PASSAGE PROVIDED
[Common/PyTorch] Grouped-quantize kernels for 1D and 2D FP8 block-scaling by denera · Pull Request #3135 · NVIDIA/TransformerEngine

denera · 2026-06-17T13:01:38Z

Description

Implements grouped-tensor quantize for the FP8 1D (1x128) and 2D (128x128) block-scaling recipes in row-wise (RW), column-wise (CW) and BOTH quantization directions. A single CUDA kernel launch walks 128x128 tiles across every tensor in the group, with each CTA decoding its owning tensor from the device-side GroupedTensor metadata with (N, R, K) shapes. Supports SAME_BOTH_DIMS (all tensors identical) and VARYING_FIRST_DIM (constant K, varying R) shape representations.

WHAT TO WORK ON
Check the three statements below against the pull request on grouped-quantize kernels. For each one, reply yes if it agrees with that text or no if it does not, and quote the deciding words exactly.
1. The 2D block-scaling recipe uses 64x64 blocks.
2. One CUDA kernel launch covers the tiles of every tensor in the group.
3. In the VARYING_FIRST_DIM representation, K stays constant while R varies.

DATA RECORDS
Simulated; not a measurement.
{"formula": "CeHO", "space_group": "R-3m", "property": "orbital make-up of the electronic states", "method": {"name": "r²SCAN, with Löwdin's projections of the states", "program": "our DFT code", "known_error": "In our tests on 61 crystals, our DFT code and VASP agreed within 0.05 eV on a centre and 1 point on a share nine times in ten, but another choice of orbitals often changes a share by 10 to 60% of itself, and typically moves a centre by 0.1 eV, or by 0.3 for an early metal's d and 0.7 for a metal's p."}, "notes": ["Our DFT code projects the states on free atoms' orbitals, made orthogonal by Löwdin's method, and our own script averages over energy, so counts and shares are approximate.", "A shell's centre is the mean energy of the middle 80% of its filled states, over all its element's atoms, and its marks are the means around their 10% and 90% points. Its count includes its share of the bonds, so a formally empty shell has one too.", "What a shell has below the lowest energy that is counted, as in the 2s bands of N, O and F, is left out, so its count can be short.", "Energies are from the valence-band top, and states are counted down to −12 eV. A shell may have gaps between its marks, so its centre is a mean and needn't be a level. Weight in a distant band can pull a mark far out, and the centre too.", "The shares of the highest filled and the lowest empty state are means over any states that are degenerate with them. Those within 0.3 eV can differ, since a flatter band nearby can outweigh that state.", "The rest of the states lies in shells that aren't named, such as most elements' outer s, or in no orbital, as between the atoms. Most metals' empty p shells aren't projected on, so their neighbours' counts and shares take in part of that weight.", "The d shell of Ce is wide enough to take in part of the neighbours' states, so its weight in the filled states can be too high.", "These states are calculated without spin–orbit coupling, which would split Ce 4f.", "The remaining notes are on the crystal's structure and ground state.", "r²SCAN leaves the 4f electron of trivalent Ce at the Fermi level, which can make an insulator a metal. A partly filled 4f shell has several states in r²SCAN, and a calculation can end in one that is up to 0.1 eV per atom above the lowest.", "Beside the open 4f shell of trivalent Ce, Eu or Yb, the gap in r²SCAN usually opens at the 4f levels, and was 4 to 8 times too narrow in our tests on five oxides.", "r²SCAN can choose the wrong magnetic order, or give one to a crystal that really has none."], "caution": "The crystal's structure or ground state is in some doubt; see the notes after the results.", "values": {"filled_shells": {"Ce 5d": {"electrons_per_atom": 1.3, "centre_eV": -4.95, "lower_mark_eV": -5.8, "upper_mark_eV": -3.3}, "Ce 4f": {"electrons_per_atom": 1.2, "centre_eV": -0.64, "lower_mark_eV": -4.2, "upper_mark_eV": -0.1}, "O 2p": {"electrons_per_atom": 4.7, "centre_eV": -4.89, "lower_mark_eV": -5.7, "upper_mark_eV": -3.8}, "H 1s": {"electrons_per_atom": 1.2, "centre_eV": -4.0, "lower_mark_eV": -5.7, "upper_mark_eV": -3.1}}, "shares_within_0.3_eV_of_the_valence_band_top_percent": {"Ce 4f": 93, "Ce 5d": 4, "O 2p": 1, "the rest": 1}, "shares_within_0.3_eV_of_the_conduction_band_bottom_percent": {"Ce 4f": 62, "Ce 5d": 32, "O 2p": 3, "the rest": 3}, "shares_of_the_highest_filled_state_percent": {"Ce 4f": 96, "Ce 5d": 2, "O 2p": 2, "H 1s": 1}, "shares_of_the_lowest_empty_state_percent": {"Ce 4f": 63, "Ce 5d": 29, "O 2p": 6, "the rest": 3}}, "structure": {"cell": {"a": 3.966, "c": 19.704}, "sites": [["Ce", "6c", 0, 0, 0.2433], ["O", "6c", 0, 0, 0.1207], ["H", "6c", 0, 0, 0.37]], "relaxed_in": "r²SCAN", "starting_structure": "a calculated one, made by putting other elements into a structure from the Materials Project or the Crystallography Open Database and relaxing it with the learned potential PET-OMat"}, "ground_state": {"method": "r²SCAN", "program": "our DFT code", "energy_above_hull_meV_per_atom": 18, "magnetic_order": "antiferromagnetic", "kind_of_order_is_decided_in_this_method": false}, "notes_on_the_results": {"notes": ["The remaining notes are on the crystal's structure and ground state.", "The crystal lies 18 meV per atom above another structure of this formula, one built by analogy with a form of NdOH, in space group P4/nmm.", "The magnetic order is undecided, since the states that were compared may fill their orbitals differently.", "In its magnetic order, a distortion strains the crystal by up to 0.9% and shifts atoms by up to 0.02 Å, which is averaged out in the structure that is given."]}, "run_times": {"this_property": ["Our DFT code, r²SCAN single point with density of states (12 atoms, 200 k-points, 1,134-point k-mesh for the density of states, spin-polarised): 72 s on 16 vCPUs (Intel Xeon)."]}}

---

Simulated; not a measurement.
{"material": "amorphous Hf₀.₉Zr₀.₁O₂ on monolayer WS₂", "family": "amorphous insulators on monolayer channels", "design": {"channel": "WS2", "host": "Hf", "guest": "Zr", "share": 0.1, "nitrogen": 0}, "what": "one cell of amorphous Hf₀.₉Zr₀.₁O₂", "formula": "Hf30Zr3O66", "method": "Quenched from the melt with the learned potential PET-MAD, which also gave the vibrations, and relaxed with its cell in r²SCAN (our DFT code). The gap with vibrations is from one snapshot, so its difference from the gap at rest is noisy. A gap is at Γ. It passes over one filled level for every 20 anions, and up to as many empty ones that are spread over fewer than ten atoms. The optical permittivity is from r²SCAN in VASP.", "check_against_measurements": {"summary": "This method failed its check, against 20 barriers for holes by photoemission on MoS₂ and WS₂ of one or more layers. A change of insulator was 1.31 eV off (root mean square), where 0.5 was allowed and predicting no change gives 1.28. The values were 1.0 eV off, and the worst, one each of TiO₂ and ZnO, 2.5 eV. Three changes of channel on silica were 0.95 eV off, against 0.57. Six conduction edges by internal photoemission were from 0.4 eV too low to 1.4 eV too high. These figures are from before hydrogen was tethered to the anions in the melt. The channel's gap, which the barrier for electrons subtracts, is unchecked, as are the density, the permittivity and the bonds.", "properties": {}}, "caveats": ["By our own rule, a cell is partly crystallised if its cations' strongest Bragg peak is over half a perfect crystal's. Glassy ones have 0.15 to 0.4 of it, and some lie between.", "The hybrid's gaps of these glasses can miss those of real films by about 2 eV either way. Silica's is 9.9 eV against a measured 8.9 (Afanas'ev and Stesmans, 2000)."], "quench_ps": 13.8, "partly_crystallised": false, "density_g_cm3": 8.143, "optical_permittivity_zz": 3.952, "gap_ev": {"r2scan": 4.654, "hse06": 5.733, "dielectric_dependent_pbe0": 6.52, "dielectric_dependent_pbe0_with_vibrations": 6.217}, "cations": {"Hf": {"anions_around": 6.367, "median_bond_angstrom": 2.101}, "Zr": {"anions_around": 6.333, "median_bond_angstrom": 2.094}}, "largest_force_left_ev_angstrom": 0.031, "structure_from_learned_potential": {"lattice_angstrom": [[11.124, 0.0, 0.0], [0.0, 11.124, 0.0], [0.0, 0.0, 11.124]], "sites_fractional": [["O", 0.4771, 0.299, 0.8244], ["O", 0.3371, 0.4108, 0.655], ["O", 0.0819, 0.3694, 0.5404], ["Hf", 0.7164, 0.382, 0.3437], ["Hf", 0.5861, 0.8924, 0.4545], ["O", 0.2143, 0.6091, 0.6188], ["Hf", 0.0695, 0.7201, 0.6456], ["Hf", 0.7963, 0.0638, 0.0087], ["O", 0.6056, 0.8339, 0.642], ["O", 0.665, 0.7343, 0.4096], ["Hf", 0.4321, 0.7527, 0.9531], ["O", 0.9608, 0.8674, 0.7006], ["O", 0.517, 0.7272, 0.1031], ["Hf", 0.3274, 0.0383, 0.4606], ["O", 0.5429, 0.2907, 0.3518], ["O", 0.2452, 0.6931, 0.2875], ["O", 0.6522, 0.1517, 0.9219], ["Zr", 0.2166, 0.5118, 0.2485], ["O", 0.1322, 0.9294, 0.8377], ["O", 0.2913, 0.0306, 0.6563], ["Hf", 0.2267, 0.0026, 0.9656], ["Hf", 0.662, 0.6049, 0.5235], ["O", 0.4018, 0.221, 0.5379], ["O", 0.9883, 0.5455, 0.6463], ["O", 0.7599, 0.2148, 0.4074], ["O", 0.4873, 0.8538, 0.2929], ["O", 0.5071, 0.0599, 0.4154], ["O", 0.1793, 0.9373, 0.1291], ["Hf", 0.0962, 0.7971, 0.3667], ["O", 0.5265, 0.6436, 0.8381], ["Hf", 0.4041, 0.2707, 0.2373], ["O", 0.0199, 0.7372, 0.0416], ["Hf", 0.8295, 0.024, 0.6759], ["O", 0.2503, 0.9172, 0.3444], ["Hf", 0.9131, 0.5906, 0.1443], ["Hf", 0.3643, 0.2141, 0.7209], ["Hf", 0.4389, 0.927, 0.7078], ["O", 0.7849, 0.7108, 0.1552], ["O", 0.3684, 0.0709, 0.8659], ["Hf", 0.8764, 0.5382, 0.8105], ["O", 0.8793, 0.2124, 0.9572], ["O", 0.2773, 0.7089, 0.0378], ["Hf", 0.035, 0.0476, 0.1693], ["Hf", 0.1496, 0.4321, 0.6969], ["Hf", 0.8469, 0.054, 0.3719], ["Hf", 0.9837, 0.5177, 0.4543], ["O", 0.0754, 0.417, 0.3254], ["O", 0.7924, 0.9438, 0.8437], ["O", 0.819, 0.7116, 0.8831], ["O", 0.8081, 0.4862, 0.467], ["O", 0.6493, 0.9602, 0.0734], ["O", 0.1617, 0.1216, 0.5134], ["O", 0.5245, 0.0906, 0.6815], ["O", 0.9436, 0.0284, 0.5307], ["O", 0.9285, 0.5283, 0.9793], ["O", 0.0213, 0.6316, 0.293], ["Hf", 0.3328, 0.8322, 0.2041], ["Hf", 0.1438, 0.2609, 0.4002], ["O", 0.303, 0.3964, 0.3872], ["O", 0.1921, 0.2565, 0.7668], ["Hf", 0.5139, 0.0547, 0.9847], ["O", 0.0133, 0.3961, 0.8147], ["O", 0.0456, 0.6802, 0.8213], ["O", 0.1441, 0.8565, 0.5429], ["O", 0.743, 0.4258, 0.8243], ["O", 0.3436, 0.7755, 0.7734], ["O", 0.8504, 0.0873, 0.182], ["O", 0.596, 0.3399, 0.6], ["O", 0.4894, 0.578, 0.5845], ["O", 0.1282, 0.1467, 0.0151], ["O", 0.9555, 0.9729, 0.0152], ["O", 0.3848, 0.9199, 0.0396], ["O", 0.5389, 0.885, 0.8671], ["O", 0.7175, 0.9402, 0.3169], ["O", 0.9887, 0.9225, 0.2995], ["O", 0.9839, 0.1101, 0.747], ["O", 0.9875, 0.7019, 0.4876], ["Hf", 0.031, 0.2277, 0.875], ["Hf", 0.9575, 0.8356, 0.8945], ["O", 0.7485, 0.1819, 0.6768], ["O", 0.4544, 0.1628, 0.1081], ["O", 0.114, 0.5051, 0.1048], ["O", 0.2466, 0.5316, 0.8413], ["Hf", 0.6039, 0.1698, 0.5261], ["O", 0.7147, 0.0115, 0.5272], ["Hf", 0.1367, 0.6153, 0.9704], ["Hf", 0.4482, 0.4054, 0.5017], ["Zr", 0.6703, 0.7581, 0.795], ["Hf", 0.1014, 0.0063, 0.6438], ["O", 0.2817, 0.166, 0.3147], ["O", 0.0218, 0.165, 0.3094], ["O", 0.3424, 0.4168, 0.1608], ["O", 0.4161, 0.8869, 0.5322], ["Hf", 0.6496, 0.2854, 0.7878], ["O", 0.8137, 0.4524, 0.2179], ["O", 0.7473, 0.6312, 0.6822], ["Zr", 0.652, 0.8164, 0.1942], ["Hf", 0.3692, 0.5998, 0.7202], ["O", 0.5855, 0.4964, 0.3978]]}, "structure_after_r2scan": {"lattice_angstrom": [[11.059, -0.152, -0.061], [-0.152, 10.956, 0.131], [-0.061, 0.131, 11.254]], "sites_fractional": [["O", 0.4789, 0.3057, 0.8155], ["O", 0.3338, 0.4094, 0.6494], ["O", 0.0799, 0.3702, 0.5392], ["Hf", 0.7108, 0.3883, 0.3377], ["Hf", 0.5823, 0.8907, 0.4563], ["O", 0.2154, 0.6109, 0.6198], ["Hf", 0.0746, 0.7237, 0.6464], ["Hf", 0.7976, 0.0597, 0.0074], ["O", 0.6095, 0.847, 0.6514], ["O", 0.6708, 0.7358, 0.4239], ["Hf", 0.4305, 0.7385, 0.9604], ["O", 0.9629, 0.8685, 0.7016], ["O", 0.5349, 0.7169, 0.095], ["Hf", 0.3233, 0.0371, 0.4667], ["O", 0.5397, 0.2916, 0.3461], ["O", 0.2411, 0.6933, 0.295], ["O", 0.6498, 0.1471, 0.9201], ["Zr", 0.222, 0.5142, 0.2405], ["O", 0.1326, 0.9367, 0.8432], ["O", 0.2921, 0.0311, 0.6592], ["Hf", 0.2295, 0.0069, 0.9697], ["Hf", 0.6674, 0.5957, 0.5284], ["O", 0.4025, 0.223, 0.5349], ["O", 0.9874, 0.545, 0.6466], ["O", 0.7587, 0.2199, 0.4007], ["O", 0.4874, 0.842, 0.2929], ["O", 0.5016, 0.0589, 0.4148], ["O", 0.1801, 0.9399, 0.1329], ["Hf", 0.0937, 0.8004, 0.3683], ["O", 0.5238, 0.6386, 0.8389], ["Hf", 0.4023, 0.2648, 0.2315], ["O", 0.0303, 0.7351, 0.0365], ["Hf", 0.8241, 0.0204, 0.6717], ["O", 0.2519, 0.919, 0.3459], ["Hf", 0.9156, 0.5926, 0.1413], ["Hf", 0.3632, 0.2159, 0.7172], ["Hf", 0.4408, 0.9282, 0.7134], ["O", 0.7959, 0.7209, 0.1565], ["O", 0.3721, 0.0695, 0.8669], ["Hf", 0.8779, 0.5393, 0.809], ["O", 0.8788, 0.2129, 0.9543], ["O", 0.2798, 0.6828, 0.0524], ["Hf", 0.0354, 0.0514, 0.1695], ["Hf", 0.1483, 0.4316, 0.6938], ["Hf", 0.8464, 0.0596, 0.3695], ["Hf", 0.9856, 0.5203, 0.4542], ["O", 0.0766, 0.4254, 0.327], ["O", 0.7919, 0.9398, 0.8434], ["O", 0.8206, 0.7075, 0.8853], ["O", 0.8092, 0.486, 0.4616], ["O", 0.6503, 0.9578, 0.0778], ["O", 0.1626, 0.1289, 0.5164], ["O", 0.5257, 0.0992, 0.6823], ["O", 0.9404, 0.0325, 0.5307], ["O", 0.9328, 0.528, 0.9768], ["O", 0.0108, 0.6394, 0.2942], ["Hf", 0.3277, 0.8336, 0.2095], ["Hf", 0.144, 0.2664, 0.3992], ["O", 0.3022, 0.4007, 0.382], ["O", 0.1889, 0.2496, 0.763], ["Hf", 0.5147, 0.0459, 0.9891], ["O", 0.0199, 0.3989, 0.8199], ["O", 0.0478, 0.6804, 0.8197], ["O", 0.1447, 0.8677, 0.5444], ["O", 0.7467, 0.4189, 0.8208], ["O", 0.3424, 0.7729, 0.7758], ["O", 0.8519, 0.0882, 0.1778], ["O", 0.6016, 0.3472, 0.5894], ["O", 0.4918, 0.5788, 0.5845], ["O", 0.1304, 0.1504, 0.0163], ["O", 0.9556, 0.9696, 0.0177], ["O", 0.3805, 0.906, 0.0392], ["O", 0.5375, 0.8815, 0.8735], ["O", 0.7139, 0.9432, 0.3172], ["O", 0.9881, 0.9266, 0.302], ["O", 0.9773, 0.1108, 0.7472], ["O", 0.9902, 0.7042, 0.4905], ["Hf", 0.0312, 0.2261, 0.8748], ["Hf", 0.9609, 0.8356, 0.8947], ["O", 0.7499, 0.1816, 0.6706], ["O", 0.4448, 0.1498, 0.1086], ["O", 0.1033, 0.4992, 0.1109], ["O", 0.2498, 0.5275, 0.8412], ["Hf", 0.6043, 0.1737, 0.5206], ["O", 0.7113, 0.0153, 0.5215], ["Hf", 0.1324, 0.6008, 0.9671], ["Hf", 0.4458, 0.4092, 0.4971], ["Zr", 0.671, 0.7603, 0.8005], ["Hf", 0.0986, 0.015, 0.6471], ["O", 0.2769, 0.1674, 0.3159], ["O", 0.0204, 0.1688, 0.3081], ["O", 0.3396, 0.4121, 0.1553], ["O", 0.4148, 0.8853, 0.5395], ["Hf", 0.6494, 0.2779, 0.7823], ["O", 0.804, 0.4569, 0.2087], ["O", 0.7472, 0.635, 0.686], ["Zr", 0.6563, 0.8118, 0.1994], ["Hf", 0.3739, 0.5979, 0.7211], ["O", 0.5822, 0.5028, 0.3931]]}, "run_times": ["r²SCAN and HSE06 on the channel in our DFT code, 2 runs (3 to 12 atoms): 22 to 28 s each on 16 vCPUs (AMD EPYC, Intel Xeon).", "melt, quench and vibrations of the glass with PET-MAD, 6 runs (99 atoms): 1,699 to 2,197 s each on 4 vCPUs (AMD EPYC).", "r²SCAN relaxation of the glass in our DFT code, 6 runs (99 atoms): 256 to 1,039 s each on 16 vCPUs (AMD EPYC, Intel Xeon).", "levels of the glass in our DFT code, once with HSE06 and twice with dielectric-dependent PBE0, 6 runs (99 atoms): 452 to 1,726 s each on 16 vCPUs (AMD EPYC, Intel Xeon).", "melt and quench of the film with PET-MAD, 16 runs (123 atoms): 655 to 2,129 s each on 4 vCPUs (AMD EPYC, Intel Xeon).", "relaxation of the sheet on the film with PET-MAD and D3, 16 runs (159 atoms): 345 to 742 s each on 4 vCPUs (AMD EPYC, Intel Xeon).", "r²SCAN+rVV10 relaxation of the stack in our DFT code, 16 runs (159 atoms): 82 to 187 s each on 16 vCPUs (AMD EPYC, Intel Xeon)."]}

RESPONSE AREA
1. No: "2D (128x128) block-scaling recipes"
2. Yes: "A single CUDA kernel launch walks 128x128 tiles across every tensor in the group"
3. Yes: "VARYING_FIRST_DIM (constant K, varying R)"